Officials in eastern Libya however stated that more than 5,000 people have died in the devastating floods caused by Storm Daniel.

Tamer Ramadan, the Libya envoy for the International Federation of Red Cross and Red Crescent Societies, gave the figure at a UN briefing in Geneva on Tuesday, describing the death toll as “huge”.

Local media quoted Tariq al-Kharraz, a spokesman for the administration that controls the east of Libya, putting the number dead at more than 5,200 people. Othman Abdel Jalil, the administration’s health minister, said he expected that number to double. “The number of missing people is in the thousands, and the number of dead is expected to reach 10,000,” he told Al-Massar TV channel.

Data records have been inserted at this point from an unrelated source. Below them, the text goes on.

{"compound": "ScMnPt2", "space_group": "I4/mmm, no. 139", "system": "(100) surface plane, 6.1 Å film", "method": "SevenNet-l3i5 (machine-learned potential)", "surface formation energy [J m⁻²]": 1.44}
{"compound": "SrZnBiH", "space_group": "P3m1, no. 156", "system": "(11-20) surface plane, 6.7 Å film", "method": "r²SCAN+D4", "surface formation energy [J m⁻²]": 0.65}
{"compound": "SrPt3Si2", "space_group": "P63/mmc, no. 194", "system": "(10-10) surface plane, 10.9 Å film", "method": "SCAN+rVV10", "remark": "doubtful: it includes the strain energy of another functional's geometry", "surface formation energy [J m⁻²]": 1.88}
{"compound": "PtSeTe", "space_group": "P21/m, no. 11", "system": "(010) surface plane, 3.9 Å film", "method": "DFT (PBEsol)", "surface formation energy [J m⁻²]": 0.71}
{"compound": "Rb3BAs2", "space_group": "C2/c", "system": "(110) surface, 19.5 Å film", "method": "r²SCAN+D4+SOC", "remark": "doubtful: it includes the strain energy of another functional's geometry", "surface formation energy [J m⁻²]": 0.26}
{"compound": "MnSe2O5", "space_group": "C2/c, no. 15", "system": "(001) surface plane, 12.7 Å film", "method": "hybrid DFT (HSE06)", "surface formation energy [J m⁻²]": 0.16}
{"compound": "Sc2SbSe", "space_group": "P-6m2", "system": "(11-20) surface, 5.9 Å film", "method": "DFT (PBEsol)", "surface formation energy [J m⁻²]": 1.11}
{"compound": "Zr2Nb", "space_group": "P4/nmm, no. 129", "system": "(001) surface plane, 11.3 Å film", "method": "hybrid DFT (HSE06)", "remark": "doubtful: it includes the strain energy of another functional's geometry", "surface formation energy [J m⁻²]": 1.44}
{"compound": "Hf2PdSi2", "space_group": "Immm, no. 71", "system": "(100) surface plane, 3.8 Å film", "method": "DFT (r2SCAN)", "surface formation energy [J m⁻²]": 2.22}
{"compound": "YMnFeGe2", "space_group": "I-4m2, no. 119", "system": "(100) surface plane, 7.8 Å film", "method": "r²SCAN+rVV10", "remark": "doubtful: it includes the strain energy of another functional's geometry", "surface formation energy [J m⁻²]": 1.84}
{"compound": "TiTa2Nb2", "space_group": "C2/m, no. 12", "system": "(110) surface plane, 8.7 Å film", "method": "r²SCAN+SOC", "surface formation energy [J m⁻²]": 2.54}
{"compound": "Nb4WSi3", "space_group": "I4/mcm, no. 140", "system": "(101) surface plane, 4.5 Å film", "method": "DFT (PBEsol)", "surface formation energy [J m⁻²]": 2.53}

Computed values

ωB97M-V/SMD//B3LYP-D4 run on Sc–O bond cleavage in Sc(OH)F(H2O)-OSc(OH)2(H2O) (a cluster model of Sc2O3) by HCl in aqueous solution, reactants plus 3 explicit H2O, preformed etchant complex conc. 1 M, incoming group attaches to the metal first (remark: this method missed its lab check; the vibrations don't confirm a saddle; includes the metal's uptake of water; the metal may hold too few waters; forms with a further bridge, which can be much lower, were left out) finished: electronic energy of the first transition state (Sc-Cl bond formation) relative to the separated reactants = -160.7 kJ mol⁻¹
ωB97M-V/SMD//B3LYP-D4 run on In–N bond cleavage in In(OH)2(H2O)-NHIn(OH)2(H2O) (a cluster model of InN) by HCl in aqueous solution, reactants plus 3 explicit H2O, preformed etchant complex conc. 1 M, incoming group attaches to the metal first (remark: this method missed its lab check; no saddle was found, so a constrained structure stands in for it; includes the metal's uptake of water; the metal may hold too few waters; forms with a further bridge, which can be much lower, were left out) finished: electronic energy of the first transition state (In-Cl bond formation) relative to the separated reactants = -131.0 kJ mol⁻¹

formula; symmetry; functional; result
Ca2YPt4Ga3 intermetallic; P-4m2; DFT (r2SCAN); "ε2^inter(3 eV) 8.5; ε2^inter(5 eV) 6.9"
FeNi2PdPt; P21/m; DFT (r2SCAN); "iron 3d density of states at the Fermi energy per eV per iron atom 0.54; nickel 3d density of states at the Fermi energy per eV per nickel atom 1.02; palladium 4d density of states at the Fermi energy per eV per palladium atom 0.56; platinum 5d density of states at the Fermi energy per eV per platinum atom 0.53"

Entire neighbourhoods have been washed away in Derna. More than 700 bodies have piled up in the cemetery waiting to be identified.

“The situation in the city of Derna is becoming more tragic, and there are no final statistics on the number of victims,” Jalil said. “Many neighbourhoods were inaccessible.”

Hichem Chkiouat, the minister of civil aviation, said the situation in Derna was disastrous. “Bodies are lying everywhere – in the sea, in the valleys, under the buildings,” Chkiouat told Reuters by phone after a visit to the city. “I am not exaggerating when I say that 25% of the city has disappeared. Many, many buildings have collapsed.”

The final toll would be “really, really big”, he added.

The United Nations Refugee Agency in Libya has voiced its concern for thousands of people missing or dead as a result of the floods the country’s eastern region.

“Our thoughts are with the thousands of people affected by the recent storm in Libya,” said UNHCR in a post on X, formerly known as Twitter.

It added that the UNHCR was transferring urgent relief items including blankets, hygiene kits, and solar lamps to support those affected.